◆ TASK INSTRUCTIONS: Find all lines below containing the string "lower" and return them.

◆ LISTED RECORDS:
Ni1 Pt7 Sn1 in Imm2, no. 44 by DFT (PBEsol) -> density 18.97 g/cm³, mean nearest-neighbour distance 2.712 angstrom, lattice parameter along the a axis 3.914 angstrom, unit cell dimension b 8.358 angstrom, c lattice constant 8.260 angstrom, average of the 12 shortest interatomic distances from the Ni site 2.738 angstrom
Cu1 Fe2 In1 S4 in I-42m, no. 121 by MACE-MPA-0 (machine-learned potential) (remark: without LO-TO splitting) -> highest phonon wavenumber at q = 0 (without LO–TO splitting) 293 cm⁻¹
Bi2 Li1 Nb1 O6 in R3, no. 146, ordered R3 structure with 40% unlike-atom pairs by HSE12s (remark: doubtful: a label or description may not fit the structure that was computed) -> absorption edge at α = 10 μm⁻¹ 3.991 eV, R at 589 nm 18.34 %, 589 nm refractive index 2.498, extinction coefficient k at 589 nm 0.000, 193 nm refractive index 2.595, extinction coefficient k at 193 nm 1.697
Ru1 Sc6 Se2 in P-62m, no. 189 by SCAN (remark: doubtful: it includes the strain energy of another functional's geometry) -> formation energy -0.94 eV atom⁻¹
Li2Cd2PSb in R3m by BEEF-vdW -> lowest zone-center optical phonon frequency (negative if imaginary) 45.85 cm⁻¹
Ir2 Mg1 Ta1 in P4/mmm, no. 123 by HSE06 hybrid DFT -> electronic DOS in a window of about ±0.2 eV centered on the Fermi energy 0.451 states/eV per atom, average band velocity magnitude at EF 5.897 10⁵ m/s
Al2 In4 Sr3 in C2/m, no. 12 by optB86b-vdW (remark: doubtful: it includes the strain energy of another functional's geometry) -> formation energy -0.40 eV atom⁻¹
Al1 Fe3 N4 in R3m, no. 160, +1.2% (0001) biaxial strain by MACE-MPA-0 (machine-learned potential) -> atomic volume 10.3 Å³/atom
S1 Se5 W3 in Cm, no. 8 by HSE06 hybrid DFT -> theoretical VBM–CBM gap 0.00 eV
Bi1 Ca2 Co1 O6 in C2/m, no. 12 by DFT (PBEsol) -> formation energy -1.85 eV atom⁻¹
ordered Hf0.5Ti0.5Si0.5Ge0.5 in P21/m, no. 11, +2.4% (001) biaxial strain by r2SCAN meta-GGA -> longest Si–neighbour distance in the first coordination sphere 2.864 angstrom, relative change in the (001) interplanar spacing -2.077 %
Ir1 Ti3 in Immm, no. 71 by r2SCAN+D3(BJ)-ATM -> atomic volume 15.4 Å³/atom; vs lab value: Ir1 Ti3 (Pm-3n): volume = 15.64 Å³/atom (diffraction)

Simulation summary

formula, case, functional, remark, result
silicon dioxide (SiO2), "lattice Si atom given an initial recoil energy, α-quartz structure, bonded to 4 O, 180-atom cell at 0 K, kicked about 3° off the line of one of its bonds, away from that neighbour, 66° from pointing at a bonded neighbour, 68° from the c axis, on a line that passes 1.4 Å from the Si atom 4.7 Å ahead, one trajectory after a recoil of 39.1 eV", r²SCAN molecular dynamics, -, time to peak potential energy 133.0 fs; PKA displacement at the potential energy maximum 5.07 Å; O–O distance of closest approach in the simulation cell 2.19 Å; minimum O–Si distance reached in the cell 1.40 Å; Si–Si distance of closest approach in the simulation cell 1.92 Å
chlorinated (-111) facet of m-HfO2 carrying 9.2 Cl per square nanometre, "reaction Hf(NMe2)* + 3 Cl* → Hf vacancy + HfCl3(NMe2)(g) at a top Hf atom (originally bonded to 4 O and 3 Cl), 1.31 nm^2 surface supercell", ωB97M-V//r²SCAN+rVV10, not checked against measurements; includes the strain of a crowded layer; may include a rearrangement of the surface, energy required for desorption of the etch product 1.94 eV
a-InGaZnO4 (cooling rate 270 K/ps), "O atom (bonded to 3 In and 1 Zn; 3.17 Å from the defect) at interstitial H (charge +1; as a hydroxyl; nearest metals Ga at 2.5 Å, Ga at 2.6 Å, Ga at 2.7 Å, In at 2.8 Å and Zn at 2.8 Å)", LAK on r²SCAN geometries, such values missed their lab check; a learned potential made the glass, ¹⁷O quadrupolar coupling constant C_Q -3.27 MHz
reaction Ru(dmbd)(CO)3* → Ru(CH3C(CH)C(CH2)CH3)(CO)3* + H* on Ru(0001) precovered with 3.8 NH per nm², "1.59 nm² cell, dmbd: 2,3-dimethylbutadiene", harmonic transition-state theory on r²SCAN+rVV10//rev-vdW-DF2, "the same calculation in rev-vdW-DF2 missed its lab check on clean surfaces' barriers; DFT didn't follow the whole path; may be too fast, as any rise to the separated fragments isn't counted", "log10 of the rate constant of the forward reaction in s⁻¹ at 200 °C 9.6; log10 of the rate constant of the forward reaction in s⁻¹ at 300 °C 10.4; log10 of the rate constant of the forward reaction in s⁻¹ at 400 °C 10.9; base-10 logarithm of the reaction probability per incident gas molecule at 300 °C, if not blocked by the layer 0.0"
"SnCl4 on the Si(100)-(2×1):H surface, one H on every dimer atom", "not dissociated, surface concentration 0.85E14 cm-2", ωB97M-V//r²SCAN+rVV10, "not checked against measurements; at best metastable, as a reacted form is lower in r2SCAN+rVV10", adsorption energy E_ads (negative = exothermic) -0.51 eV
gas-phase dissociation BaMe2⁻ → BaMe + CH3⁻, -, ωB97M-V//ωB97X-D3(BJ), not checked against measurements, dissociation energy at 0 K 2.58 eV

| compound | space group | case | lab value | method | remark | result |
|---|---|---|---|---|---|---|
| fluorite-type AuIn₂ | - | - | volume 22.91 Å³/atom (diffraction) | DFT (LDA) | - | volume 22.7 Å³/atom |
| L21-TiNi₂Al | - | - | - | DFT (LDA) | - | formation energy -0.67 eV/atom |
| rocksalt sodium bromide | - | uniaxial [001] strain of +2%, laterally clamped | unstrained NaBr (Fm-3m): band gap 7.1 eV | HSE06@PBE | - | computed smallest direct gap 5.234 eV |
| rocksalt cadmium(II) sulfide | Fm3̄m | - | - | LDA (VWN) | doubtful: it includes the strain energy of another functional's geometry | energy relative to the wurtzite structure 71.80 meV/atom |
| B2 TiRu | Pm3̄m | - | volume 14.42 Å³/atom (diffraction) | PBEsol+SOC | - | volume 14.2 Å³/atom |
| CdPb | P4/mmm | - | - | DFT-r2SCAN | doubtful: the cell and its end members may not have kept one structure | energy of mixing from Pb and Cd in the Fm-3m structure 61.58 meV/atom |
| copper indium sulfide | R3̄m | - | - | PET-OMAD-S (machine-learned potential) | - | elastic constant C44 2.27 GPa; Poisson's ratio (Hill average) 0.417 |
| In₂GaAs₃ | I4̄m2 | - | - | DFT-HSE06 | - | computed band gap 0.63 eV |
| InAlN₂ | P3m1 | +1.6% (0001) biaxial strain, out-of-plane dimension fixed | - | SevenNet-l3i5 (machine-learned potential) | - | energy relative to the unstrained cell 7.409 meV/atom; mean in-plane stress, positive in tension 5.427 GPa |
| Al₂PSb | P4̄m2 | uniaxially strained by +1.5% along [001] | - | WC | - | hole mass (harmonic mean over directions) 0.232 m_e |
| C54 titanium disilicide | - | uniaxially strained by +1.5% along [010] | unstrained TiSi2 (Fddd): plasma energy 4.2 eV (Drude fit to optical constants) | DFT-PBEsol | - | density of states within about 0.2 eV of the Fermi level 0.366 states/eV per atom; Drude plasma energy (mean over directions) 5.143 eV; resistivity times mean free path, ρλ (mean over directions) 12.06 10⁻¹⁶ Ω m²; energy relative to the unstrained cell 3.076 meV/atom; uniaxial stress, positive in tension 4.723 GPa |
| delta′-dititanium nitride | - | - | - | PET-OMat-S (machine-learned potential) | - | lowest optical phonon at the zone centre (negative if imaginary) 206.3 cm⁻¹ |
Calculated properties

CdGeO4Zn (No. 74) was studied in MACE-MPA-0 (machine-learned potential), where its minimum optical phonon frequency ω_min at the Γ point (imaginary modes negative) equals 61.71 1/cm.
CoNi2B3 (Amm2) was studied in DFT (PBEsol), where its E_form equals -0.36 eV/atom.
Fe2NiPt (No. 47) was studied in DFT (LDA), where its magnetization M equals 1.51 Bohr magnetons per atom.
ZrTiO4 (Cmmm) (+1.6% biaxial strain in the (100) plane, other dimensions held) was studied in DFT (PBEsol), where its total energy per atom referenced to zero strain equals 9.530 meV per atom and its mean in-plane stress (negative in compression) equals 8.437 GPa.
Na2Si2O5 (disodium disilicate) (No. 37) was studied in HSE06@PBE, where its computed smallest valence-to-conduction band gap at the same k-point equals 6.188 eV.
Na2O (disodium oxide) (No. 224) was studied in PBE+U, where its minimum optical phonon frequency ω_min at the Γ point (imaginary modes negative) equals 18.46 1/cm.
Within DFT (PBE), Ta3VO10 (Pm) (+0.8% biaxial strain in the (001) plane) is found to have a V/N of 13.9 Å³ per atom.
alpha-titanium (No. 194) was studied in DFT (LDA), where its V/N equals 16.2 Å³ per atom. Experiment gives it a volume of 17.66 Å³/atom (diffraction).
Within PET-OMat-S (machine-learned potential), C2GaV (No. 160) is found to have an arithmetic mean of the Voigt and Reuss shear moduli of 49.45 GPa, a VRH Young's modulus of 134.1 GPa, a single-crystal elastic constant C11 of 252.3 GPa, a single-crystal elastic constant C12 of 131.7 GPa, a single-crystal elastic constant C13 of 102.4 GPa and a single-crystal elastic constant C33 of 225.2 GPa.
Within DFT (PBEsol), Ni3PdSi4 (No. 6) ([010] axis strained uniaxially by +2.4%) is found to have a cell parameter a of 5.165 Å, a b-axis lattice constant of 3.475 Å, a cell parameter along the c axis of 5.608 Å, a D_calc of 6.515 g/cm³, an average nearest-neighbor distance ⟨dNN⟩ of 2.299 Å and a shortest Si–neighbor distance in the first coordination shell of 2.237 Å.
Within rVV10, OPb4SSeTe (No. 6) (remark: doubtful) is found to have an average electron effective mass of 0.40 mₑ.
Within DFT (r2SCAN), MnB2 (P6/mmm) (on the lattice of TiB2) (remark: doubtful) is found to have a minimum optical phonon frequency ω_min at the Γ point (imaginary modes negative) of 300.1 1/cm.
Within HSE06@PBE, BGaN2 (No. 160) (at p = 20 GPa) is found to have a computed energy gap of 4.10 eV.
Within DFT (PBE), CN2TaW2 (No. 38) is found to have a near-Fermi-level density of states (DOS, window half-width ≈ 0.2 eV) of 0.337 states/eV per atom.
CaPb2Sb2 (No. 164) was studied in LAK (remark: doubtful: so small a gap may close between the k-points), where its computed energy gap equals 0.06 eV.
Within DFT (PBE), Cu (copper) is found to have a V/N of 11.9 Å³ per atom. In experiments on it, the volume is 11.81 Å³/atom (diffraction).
* * *
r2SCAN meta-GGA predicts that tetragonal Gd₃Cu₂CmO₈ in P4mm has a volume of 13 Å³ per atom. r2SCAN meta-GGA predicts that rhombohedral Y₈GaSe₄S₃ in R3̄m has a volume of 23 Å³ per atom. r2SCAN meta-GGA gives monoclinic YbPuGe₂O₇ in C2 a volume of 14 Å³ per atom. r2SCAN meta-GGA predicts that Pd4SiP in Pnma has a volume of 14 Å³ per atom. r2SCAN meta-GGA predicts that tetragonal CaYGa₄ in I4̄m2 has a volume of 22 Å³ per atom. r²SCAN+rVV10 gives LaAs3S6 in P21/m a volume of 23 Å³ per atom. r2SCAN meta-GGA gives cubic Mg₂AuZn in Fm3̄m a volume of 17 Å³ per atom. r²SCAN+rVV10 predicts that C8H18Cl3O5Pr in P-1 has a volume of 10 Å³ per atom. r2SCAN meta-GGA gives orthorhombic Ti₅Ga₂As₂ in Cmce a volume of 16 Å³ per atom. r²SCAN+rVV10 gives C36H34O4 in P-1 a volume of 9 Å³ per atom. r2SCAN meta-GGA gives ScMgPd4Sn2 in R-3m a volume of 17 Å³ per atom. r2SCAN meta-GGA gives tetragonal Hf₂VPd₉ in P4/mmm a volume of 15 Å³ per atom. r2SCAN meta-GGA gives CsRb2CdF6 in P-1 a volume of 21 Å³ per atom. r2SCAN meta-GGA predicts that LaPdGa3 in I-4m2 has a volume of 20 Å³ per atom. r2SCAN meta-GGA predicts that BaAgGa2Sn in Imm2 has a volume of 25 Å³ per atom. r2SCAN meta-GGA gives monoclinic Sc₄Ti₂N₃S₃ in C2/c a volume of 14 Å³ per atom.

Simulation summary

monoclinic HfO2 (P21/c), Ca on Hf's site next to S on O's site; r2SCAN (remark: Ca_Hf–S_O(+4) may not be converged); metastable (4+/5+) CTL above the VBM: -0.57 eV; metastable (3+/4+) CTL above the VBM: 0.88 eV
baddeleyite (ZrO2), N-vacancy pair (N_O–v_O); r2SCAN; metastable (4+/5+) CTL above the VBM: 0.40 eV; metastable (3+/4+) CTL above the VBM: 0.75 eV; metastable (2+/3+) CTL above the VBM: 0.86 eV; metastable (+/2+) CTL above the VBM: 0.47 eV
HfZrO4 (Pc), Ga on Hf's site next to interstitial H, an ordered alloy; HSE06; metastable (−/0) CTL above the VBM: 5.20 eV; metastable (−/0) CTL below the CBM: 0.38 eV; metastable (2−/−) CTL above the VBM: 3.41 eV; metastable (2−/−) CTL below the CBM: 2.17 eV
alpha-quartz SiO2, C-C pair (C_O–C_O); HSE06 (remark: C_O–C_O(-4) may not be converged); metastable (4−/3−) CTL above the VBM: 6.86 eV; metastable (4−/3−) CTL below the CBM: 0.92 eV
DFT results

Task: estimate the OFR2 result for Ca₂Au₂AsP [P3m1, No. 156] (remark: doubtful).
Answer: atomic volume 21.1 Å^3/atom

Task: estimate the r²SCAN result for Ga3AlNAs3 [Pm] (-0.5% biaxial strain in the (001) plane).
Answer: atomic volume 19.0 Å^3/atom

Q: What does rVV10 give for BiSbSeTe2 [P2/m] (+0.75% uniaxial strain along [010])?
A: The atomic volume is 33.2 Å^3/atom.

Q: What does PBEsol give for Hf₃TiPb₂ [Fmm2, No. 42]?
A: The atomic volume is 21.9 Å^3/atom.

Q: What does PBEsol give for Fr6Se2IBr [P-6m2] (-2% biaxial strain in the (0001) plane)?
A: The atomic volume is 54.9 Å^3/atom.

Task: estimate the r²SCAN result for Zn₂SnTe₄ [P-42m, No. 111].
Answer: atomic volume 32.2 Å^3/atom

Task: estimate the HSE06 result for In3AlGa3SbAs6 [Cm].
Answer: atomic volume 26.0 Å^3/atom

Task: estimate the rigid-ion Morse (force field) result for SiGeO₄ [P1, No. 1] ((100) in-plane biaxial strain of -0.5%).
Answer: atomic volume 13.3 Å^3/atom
--
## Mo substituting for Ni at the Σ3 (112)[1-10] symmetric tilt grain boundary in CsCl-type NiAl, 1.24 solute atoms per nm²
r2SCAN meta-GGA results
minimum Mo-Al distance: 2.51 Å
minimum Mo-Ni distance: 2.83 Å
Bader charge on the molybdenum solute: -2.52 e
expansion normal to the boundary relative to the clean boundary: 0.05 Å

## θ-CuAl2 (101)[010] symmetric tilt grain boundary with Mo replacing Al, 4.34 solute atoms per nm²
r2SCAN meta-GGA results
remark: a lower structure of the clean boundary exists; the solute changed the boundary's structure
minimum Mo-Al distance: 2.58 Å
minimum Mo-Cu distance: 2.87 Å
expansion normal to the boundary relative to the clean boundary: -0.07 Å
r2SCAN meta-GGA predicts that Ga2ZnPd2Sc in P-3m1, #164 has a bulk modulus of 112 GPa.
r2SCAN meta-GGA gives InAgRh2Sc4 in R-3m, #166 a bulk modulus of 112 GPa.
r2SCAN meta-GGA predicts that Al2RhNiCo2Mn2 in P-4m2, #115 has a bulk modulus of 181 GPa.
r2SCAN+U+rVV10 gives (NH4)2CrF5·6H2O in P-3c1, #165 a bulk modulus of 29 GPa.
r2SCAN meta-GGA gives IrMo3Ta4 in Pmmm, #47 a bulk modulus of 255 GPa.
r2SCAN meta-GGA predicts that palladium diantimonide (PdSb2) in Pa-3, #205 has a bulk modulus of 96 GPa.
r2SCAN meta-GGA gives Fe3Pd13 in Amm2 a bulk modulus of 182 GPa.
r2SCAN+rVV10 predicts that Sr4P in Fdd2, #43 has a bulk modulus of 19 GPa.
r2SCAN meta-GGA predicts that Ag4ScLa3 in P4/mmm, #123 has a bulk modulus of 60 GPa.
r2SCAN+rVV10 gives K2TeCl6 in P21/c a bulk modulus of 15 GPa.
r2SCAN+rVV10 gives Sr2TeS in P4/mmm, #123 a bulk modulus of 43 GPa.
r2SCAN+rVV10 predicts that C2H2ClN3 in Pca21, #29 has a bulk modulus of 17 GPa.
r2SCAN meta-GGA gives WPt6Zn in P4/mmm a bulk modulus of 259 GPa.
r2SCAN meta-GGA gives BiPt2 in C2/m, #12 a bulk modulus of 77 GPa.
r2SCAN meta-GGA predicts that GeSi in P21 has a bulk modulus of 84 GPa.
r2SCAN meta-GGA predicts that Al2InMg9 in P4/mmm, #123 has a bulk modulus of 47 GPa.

◆ RESPONSE BELOW:
"SnCl4 on the Si(100)-(2×1):H surface, one H on every dimer atom", "not dissociated, surface concentration 0.85E14 cm-2", ωB97M-V//r²SCAN+rVV10, "not checked against measurements; at best metastable, as a reacted form is lower in r2SCAN+rVV10", adsorption energy E_ads (negative = exothermic) -0.51 eV
remark: a lower structure of the clean boundary exists; the solute changed the boundary's structure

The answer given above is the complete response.